* [Task details]
For each statement, answer yes or no according to the blog post about the last day in Chennai, and quote the exact words that decide it.
1. On arriving, the writer was certain that this attachment would happen.
2. The writer had good people in life.
3. The writer feels lonely because of having left some important people.

Overwhleming !
Last day in Chennai.
Now when I came in here, was never sure that this would happen – this heart will feel so attached to this sultry whether, this freind, who is no less than a brother at this point of time, a so very special person & a very good and honest Manager, who has tried to change my life by giving me whatever I could possibly need to do it.
At this point, I would like to say the same old stuff that you would have either read or heard by someone, life goes on – nothing stops… me working here.. my friend working at some place.. the person who could have been more than a soul-mate, who thinks I am a literally crazy or a manic or something very similar to that – Everyone.
I feel like .. a very lonely person at this point of time.. not because I have left some important people, but because I could not do anything for them. Its so so very sad ….
There is one thing that we all have different, for me that is my desperation, and unfortunately thats what was the reason why I lost the possibly most important of my life. The person for whom I could have challenged the whole world, the god and the whole existence. If she was by my side.. I would have really changed the world. I know this sounds crazy or a teenage infatuation.. but this is the way I am. Unfortunately I have to leave it and move on..
When you say that you love someone, and you really mean it- you cant really define that feeling, thats what I feel right now. Not that I had all the bad things or situations in life, I had good people too, but I feel I wanted more.. I had great expectations with myself and especially with people. Having great expectations with people you barely know was also a kind of problem that I have, however, with time I will learn.

* [Information shown]
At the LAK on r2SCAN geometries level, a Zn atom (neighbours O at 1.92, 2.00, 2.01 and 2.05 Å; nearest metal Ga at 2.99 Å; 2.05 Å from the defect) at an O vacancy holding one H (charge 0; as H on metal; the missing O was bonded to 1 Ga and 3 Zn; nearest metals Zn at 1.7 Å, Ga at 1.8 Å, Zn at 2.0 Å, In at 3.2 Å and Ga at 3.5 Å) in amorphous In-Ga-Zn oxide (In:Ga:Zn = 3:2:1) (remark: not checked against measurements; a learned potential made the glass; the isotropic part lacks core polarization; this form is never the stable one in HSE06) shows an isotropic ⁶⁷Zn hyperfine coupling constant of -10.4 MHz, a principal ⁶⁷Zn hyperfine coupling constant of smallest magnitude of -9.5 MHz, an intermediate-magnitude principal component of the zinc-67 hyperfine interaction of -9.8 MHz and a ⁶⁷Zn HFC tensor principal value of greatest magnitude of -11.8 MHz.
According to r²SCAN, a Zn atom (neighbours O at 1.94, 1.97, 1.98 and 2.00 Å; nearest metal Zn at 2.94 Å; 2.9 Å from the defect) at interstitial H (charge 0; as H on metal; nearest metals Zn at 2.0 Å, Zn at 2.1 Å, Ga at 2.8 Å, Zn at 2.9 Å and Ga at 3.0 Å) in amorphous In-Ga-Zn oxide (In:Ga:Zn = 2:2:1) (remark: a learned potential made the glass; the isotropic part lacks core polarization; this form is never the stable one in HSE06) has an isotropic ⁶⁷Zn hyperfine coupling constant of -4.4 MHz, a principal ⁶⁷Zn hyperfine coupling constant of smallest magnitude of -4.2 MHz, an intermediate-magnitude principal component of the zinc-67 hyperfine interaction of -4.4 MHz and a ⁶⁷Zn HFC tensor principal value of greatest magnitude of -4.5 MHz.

* [Task solution]
1. No: "was never sure that this would happen"
2. Yes: "I had good people too"
3. No: "not because I have left some important people, but because I could not do anything for them"